X-Original-To: nanog@nanog.org
To: nanog@nanog.org
From: Jean-Francois Mezei <jfmezei_nanog@vaxination.ca>
Date: Tue, 14 Feb 2017 13:10:59 -0500
In-Reply-To: <3DA078BE-34CF-4E67-A72F-B5FEE33C557A@puck.nether.net>
Errors-To: nanog-bounces@nanog.org

On 2017-02-14 08:27, Jared Mauch wrote:
> So risk avoidance on the part of the 100k other sites hosted by CF is now a conspiracy? 


Cogent is a backbone network that is international in scope.  When China
tells a network to block the BBC that block happens only in China.

If the USA wants to be like China and start blocking web sites it
doesn't like, then it should only affect traffic in the USA.

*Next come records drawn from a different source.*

0.5 of the way from Γ to Z: -2.41 -1.55 -1.36 -1.25 -0.91 -0.56 -0.18 -0.15 4.47 5.14 5.23 5.49 5.57 5.79 5.99 6.05
0.5 of the way from R to Γ: -2.46 -1.78 -1.32 -1.02 -0.80 -0.57 -0.33 -0.10 4.95 5.17 5.36 5.42 5.57 5.86 5.92 5.97
0.5 of the way from Γ to T: -2.40 -1.54 -1.38 -1.24 -0.91 -0.56 -0.20 -0.17 4.59 5.13 5.20 5.50 5.65 5.84 5.92 5.97
0.5 of the way from U to Γ: -2.46 -1.78 -1.33 -1.01 -0.81 -0.58 -0.32 -0.08 4.87 5.17 5.36 5.48 5.62 5.74 5.89 6.03
0.5 of the way from Γ to V: -2.46 -1.75 -1.28 -1.00 -0.81 -0.57 -0.31 -0.08 4.81 5.10 5.35 5.45 5.59 5.80 5.90 6.04
The density of states per eV and atom, smeared by 0.1 eV, against the energy in eV from the valence top. An orbital's share counts only what lies in the atoms' spheres. Energies with no states are left out. Columns: total, N p, F p, Dy p, Dy d.
-7.8: 0.15 0.00 0.10 0.00 0.01
-7.6: 0.29 0.00 0.20 0.01 0.01
-7.4: 0.01 0.00 0.01 0.00 0.00
-7.2: 0.02 0.00 0.01 0.00 0.00
-7.0: 0.33 0.00 0.23 0.01 0.02
-6.8: 0.63 0.00 0.43 0.02 0.04
-6.6: 0.84 0.00 0.58 0.02 0.07
-6.4: 0.80 0.00 0.55 0.03 0.07
-6.2: 0.85 0.00 0.59 0.03 0.07
-6.0: 0.95 0.00 0.68 0.04 0.07
-5.8: 0.99 0.00 0.72 0.04 0.06
-5.6: 0.91 0.00 0.67 0.04 0.05
-5.4: 0.99 0.00 0.74 0.04 0.06
-5.2: 1.06 0.00 0.81 0.04 0.06
-5.0: 1.24 0.00 0.96 0.05 0.06
-4.8: 1.21 0.01 0.94 0.05 0.06
-4.6: 1.15 0.00 0.91 0.04 0.04
-4.4: 1.18 0.01 0.94 0.04 0.03
-4.2: 1.00 0.01 0.80 0.02 0.02
-4.0: 0.88 0.00 0.72 0.01 0.02
-3.8: 0.26 0.00 0.21 0.00 0.00
-3.6: 0.31 0.01 0.25 0.00 0.01
-3.4: 0.43 0.06 0.25 0.01 0.01
-3.2: 0.30 0.08 0.09 0.01 0.01
-3.0: 0.03 0.01 0.01 0.00 0.00
-2.8: 0.05 0.02 0.00 0.00 0.00
-2.6: 0.18 0.07 0.02 0.01 0.01
-2.4: 0.20 0.08 0.02 0.01 0.02
-2.2: 0.02 0.01 0.00 0.00 0.00
-2.0: 0.02 0.01 0.00 0.00 0.00
-1.8: 0.26 0.11 0.02 0.02 0.02
-1.6: 0.16 0.07 0.01 0.01 0.01
-1.4: 0.31 0.14 0.01 0.02 0.03
-1.2: 0.30 0.14 0.01 0.02 0.03
-1.0: 0.41 0.19 0.02 0.03 0.04
-0.8: 0.29 0.13 0.01 0.02 0.03
-0.6: 0.44 0.21 0.02 0.04 0.07
-0.4: 0.34 0.16 0.01 0.02 0.06
-0.2: 0.42 0.21 0.01 0.03 0.07
0.0: 0.24 0.12 0.01 0.01 0.04
0.2: 0.01 0.01 0.00 0.00 0.00
4.2: 0.01 0.00 0.00 0.00 0.00
4.4: 0.02 0.00 0.00 0.00 0.00
4.6: 0.05 0.00 0.00 0.00 0.01
4.8: 0.11 0.00 0.01 0.00 0.04
5.0: 0.31 0.01 0.02 0.01 0.18
5.2: 0.56 0.01 0.04 0.01 0.35
5.4: 0.58 0.01 0.03 0.01 0.35
5.6: 0.48 0.01 0.03 0.01 0.29
5.8: 0.72 0.01 0.04 0.02 0.46
6.0: 0.83 0.02 0.05 0.02 0.54
6.2: 0.53 0.01 0.03 0.02 0.34
6.4: 0.53 0.01 0.03 0.02 0.33
6.6: 0.57 0.01 0.03 0.02 0.35
6.8: 0.59 0.01 0.04 0.02 0.37
7.0: 0.54 0.01 0.04 0.02 0.33
7.2: 0.63 0.01 0.04 0.03 0.39
7.4: 0.60 0.01 0.04 0.03 0.37
7.6: 0.60 0.01 0.04 0.02 0.37
7.8: 0.59 0.01 0.04 0.02 0.36
8.0: 0.52 0.01 0.04 0.02 0.31
8.2: 0.52 0.01 0.04 0.03 0.32
8.4: 0.45 0.01 0.04 0.02 0.27
8.6: 0.54 0.01 0.05 0.03 0.30

Bands and density of states of S7, in its cell of 22 atoms. The gap is 4.15 eV and indirect. The valence top lies at X with most weight on N p, and the conduction bottom at Γ with most on Dy s. Dots are calculated levels and lines join them in order of energy; only 16 bands round the valence top were kept, and any others lie in the grey areas. Rings mark the band edges.

S704, an ordered state, has 22 atoms in the cell that was calculated.
Relaxed:
P1; a 5.763, b 5.777, c 10.101, α 92.7, β 92.7, γ 119.3
Dy 0.278 0.876 0.278
Dy 0.822 0.438 0.513
Dy 0.592 0.529 0.112
Dy 0.232 0.835 0.929
Dy 0.883 0.157 0.810
Al 0.182 0.112 0.572
Al 0.495 0.771 0.574
N 0.456 0.441 0.556
N 0.839 0.070 0.586
N 0.229 0.835 0.500
F 0.210 0.076 0.760
F 0.256 0.115 0.106
F 0.473 0.819 0.760
F 0.528 0.875 0.099
F 0.258 0.456 0.938
F 0.954 0.544 0.754
F 0.332 0.531 0.268
F 0.004 0.594 0.097
F 0.612 0.236 0.937
F 0.653 0.276 0.298
F 0.841 0.826 0.937
F 0.870 0.808 0.279
Dy has 5 to 9 N/F at 2.16–2.54 Å; Al has 4 N/F at 1.80–1.93 Å.
By those neighbours, the Dy polyhedra share corners, edges and faces with one another and form a three-dimensional network; the Al polyhedra share corners with one another and form sheets. All the bonds between cations and anions together form a three-dimensional network.
Volume 13.27 Å³/atom. Energy +31.4 meV/atom above DFT's lowest, where the learned potential had +39.0 above its own lowest of these.
On the final k-mesh, 5×5×3, the largest force is 0.018 eV/Å.
The gap is 3.95 eV, and the smallest direct one 4.00 eV.
The valence top lies at R_2, and is 76% N p, 14% Dy d and 5% F p. Its inverse masses along x, y and z are 0.00, 0.18 and 0.01 per electron mass.
The conduction bottom lies at Γ, and is 33% Dy s, 30% Dy d, 13% N s, 11% F s and 4% Al s. Its inverse masses along x, y and z are 1.91, 1.73 and 1.39 per electron mass.
The relaxation and the bands in r²SCAN+rVV10 took 841 s on 16 CPU cores (Intel(R) Xeon(R) Processor).

S8, an ordered state, has 44 atoms in the cell that was calculated.
Its relaxation, from the learned potential's structure, with the volume in Å³/atom, the pressure in GPa, the largest force in eV/Å and the energy in meV/atom above the last step's:
13.329 -1.87 0.316 +1.78
13.090 +0.06 0.033 0.00
Relaxed:
P1; a 5.532, b 7.806, c 13.580, α 81.2, β 88.3, γ 83.6
Dy 0.023 0.022 0.127
Dy 0.533 0.086 0.903
Dy 0.905 0.935 0.419
Dy 0.438 0.700 0.575
Dy 0.912 0.443 0.470
Dy 0.439 0.149 0.600
Dy 0.300 0.704 0.838
Dy 0.803 0.602 0.200
Dy 0.871 0.442 0.757
Dy 0.364 0.298 0.280
Al 0.841 0.715 0.962
Al 0.343 0.687 0.073
Al 0.053 0.308 0.959
Al 0.550 0.281 0.071
N 0.995 0.536 0.900
N 0.500 0.477 0.133
N 0.298 0.179 0.030
N 0.798 0.185 0.999
N 0.008 0.748 0.074
N 0.508 0.785 0.958
F 0.562 0.065 0.374
F 0.145 0.678 0.468
F 0.803 0.181 0.500
F 0.250 0.271 0.450
F 0.610 0.687 0.729
F 0.141 0.229 0.837
F 0.675 0.909 0.569
F 0.091 0.302 0.629
F 0.181 0.613 0.695
F 0.634 0.136 0.188
F 0.095 0.517 0.321
F 0.656 0.427 0.344
F 0.656 0.209 0.729
F 0.344 0.970 0.736
F 0.207 0.953 0.540
F 0.827 0.577 0.598
F 0.668 0.707 0.433
F 0.885 0.837 0.272
F 0.124 0.075 0.302
F 0.509 0.425 0.553
F 0.430 0.811 0.168
F 0.937 0.888 0.867
F 0.516 0.427 0.846
F 0.018 0.347 0.184
Dy has 5 to 9 N/F at 2.11–2.56 Å (uncounted ones from 2.65); Al has 4 N/F at 1.81–1.89 Å.
By those neighbours, the Dy polyhedra share corners, edges and faces with one another and form a three-dimensional network; the Al polyhedra share corners with one another and form chains. All the bonds between cations and anions together form a three-dimensional network.

S8, relaxed in DFT, seen along a (left) and along b (right), with its conventional cell outlined. Polyhedra are drawn round Dy and Al.

Volume 13.09 Å³/atom. Energy +9.9 meV/atom above DFT's lowest, where the learned potential had +11.6 above its own lowest of these.
On the final k-mesh, 4×3×2, the largest force is 0.033 eV/Å.
The gap is 4.02 eV, and direct.
The valence top lies at k = (0.000, 0.000, 0.000) in the calculated cell's axes, and is 75% N p, 15% Dy d, 5% Al p and 4% Dy p. Its inverse masses along x, y and z are 2.17, 0.04 and 0.00 per electron mass.
The conduction bottom lies at k = (0.000, 0.000, 0.000) in the calculated cell's axes, and is 38% Dy s, 26% Dy d, 14% F s, 12% N s and 3% N p. Its inverse masses along x, y and z are 1.64, 2.03 and 1.53 per electron mass.
The relaxation and the bands in r²SCAN+rVV10 took 1739 s on 16 CPU cores (AMD EPYC).
The density of states per eV and atom, smeared by 0.1 eV, against the energy in eV from the valence top. An orbital's share counts only what lies in the atoms' spheres. Energies with no states are left out. Columns: total, N p, F p, Dy p, Dy d.
-7.8: 0.12 0.00 0.08 0.00 0.01
-7.6: 0.40 0.00 0.27 0.01 0.05
-7.4: 0.43 0.00 0.29 0.01 0.05
-7.2: 0.45 0.00 0.31 0.01 0.05
-7.0: 0.60 0.00 0.41 0.02 0.06
-6.8: 0.69 0.00 0.48 0.03 0.06
-6.6: 0.80 0.01 0.56 0.03 0.07
-6.4: 0.93 0.01 0.66 0.04 0.07
-6.2: 1.07 0.01 0.76 0.05 0.07
-6.0: 1.10 0.01 0.80 0.06 0.06
-5.8: 1.07 0.01 0.80 0.06 0.06
-5.6: 1.17 0.01 0.88 0.05 0.06
-5.4: 1.19 0.01 0.91 0.05 0.05
-5.2: 1.10 0.00 0.87 0.04 0.04
-5.0: 1.06 0.01 0.84 0.04 0.04
-4.8: 1.01 0.01 0.80 0.03 0.03
-4.6: 0.99 0.01 0.80 0.03 0.03
-4.4: 0.91 0.01 0.74 0.02 0.02
-4.2: 0.78 0.01 0.62 0.01 0.02
-4.0: 0.40 0.00 0.32 0.00 0.01
-3.8: 0.10 0.01 0.07 0.00 0.00
-3.6: 0.08 0.02 0.02 0.00 0.00
-3.4: 0.21 0.07 0.04 0.01 0.01
-3.2: 0.17 0.06 0.03 0.01 0.01
-3.0: 0.14 0.05 0.02 0.01 0.01
-2.8: 0.14 0.05 0.02 0.00 0.01
-2.6: 0.14 0.05 0.02 0.00 0.01
-2.4: 0.10 0.04 0.01 0.00 0.01
-2.2: 0.22 0.09 0.02 0.01 0.01
-2.0: 0.30 0.12 0.03 0.01 0.02
-1.8: 0.14 0.06 0.01 0.01 0.01
-1.6: 0.28 0.12 0.02 0.01 0.03
-1.4: 0.30 0.14 0.02 0.02 0.03
-1.2: 0.29 0.13 0.01 0.02 0.03
-1.0: 0.35 0.17 0.01 0.02 0.04
-0.8: 0.39 0.19 0.01 0.03 0.04
-0.6: 0.35 0.18 0.01 0.02 0.04
-0.4: 0.31 0.16 0.01 0.02 0.04
-0.2: 0.10 0.05 0.00 0.01 0.01
0.0: 0.05 0.03 0.00 0.00 0.01
0.2: 0.01 0.00 0.00 0.00 0.00
4.0: 0.01 0.00 0.00 0.00 0.00
4.2: 0.08 0.00 0.00 0.00 0.05
4.4: 0.30 0.01 0.02 0.01 0.18
4.6: 0.27 0.01 0.01 0.01 0.15
4.8: 0.47 0.01 0.03 0.01 0.30
5.0: 0.55 0.01 0.04 0.01 0.35
5.2: 0.59 0.01 0.04 0.02 0.37
5.4: 0.61 0.01 0.03 0.02 0.38
5.6: 0.61 0.02 0.03 0.02 0.39
5.8: 0.61 0.01 0.03 0.02 0.40
6.0: 0.70 0.02 0.04 0.02 0.46
6.2: 0.67 0.01 0.04 0.02 0.44
6.4: 0.63 0.01 0.04 0.02 0.42
6.6: 0.66 0.01 0.04 0.02 0.43
6.8: 0.62 0.01 0.04 0.02 0.40
7.0: 0.53 0.01 0.04 0.02 0.35
7.2: 0.56 0.01 0.05 0.02 0.36
7.4: 0.54 0.01 0.05 0.02 0.34
7.6: 0.51 0.01 0.04 0.03 0.31
7.8: 0.50 0.01 0.04 0.03 0.30
8.0: 0.52 0.02 0.05 0.03 0.31

Density of states of S8, smeared by 0.1 eV. The gap on the k-mesh is 4.02 eV. The valence top has most weight on N p, and the conduction bottom on Dy s. No bands along a path were calculated for this cell of 44 atoms.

Google is a content company. Removing a company from its search results
is a content issue, not a telecom issue.

Cogent blocking an IP is a telecom issue and at least in canada should
this be brought up at CRTC, would raise a Section 36 violation.

And if transit providers start to block content, especially if they do
not warn their ISP customers (so thei can warn their retail customers),
then this is really not correct.


In Canada, the supreme court has ruled, from different slants all
reaching tghe conclusion that a neutral carrier is not responsible for
the content that travels through its pipes. The second that carrier
starts to exert control over content, it loses that immunity.

Cogent blocking content affects traffic outside of the USA.